World Building of the Week
Round About Baths
In late June, the Concéntrico festival took place in Logroño, Spain, featuring a number of temporary pavilions and events structured around four curatorial themes. One pavilion addressing the theme of water is the Round About Baths, designed by Leopold Banchini Architects. The Geneva-based studio sent us some text and images on the project.
Cars dancing endlessly round and around, drawing inaccessible circular spaces punctuating our cities, looking for meaning.
What about roundabout what?
Round About Baths is a temporary public building transforming an impersonal and inaccessible fountain trapped at the center of relentless traffic into an intimate and communal experience where undressed bodies meet in water.
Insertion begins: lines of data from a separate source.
Estimated by a model fitted to DFT

zinc-blende GaP (space group F-43m), Mn_i interstitial beside substitutional silicon on the phosphorus sublattice by ML-HSE06 (remark: shallow levels aren't counted) → +1/0 level, VBM-referenced 0.91 eV
cubic BN, C on B's site next to P on N's site by surrogate HSE06 → binding energy (positive if they attract) (Fermi level at the valence band's top) 0.26 eV
ZnS, F atom at an interstitial site in charge state -1, zinc-blende by ML-predicted r2SCAN → rate-limiting migration barrier 1.16 eV
diamond cubic Si (space group Fd-3m), Ti on Si's site next to Y on Si's site by ML-estimated HSE06 → binding energy (positive if they attract) (between neutral defects) 0.54 eV
β-Ga2O3, complex of calcium on the gallium site and interstitial manganese by ML-HSE06 → charge-conserving binding energy for Ca_Ga(-1) + Mn_i(+2) → Ca_Ga–Mn_i(+1) 1.02 eV
monoclinic HfO2, one Be atom in an interstitial position and substitutional Mg on the Hf site on neighbouring sites by ML-predicted HSE06 → defect-pair binding energy for Mg_Hf(-2) + Be_i(+2) → Mg_Hf–Be_i(0) 1.91 eV
alpha-Al2O3, Sb on the Al sublattice directly beside a single O vacancy by estimated HSE06 → charge-conserving binding energy for Sb_Al(+1) + v_O(0) → Sb_Al–v_O(+1) 2.51 eV
cubic BAs (space group F-43m), Mg on B's site next to interstitial F by surrogate HSE06 → binding energy when E_F lies at mid-gap 0.23 eV
cubic In2O3, O interstitial beside a S atom occupying an O site by surrogate HSE06 (remark: shallow levels aren't counted) → (+5/+2) level measured from the valence band maximum 0.91 eV
HfZrO4 (space group Pc), Zn_Hf substitution next to a H_i interstitial, an ordered alloy by estimated HSE06 (remark: shallow levels aren't counted) → energy of the -3/-5 transition above the valence band top 5.54 eV
InGaZnO4 (space group P2/m), nearest-neighbour pair of Ta at a site normally held by In and Y at a site normally held by In, an ordered alloy by surrogate HSE06 → fixed-charge binding energy for Ta_In(+2) + Y_In(0) → Ta_In–Y_In(+2) 0.17 eV
wurtzite GaN, Sr occupying one Ga site and one P atom in place of a host Ga atom on neighbouring sites by surrogate HSE06 → complex binding energy, P_Ga(+2) + Sr_Ga(0) → P_Ga–Sr_Ga(+2) 0.79 eV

Pride of 19th century’s social movements promoting public hygiene for the working class, urban public baths have slowly closed their doors to be unsurprisingly replaced by private and commercial “wellness centers,” mirrors of our times.
Combining changing rooms, steam rooms and cold-water fountain basins, Round About Baths offers privacy while occupying a central point in the city. Revealing hidden potentials in a car dominated urban environment, the temporary public program hacks the street equipment and transforms our perception of this forgotten space.
The high walls of the bathing facility are made of a regular timber structure clad with uncut wooden panels temporarily used for the installation. If the panels will find a second life after the festival, the fountain itself will go back to its uselessness, leaving behind only memories and new vision of what public space could be.
The heart of the restless circle of moBon, shaped by absence, will go back to oblivion.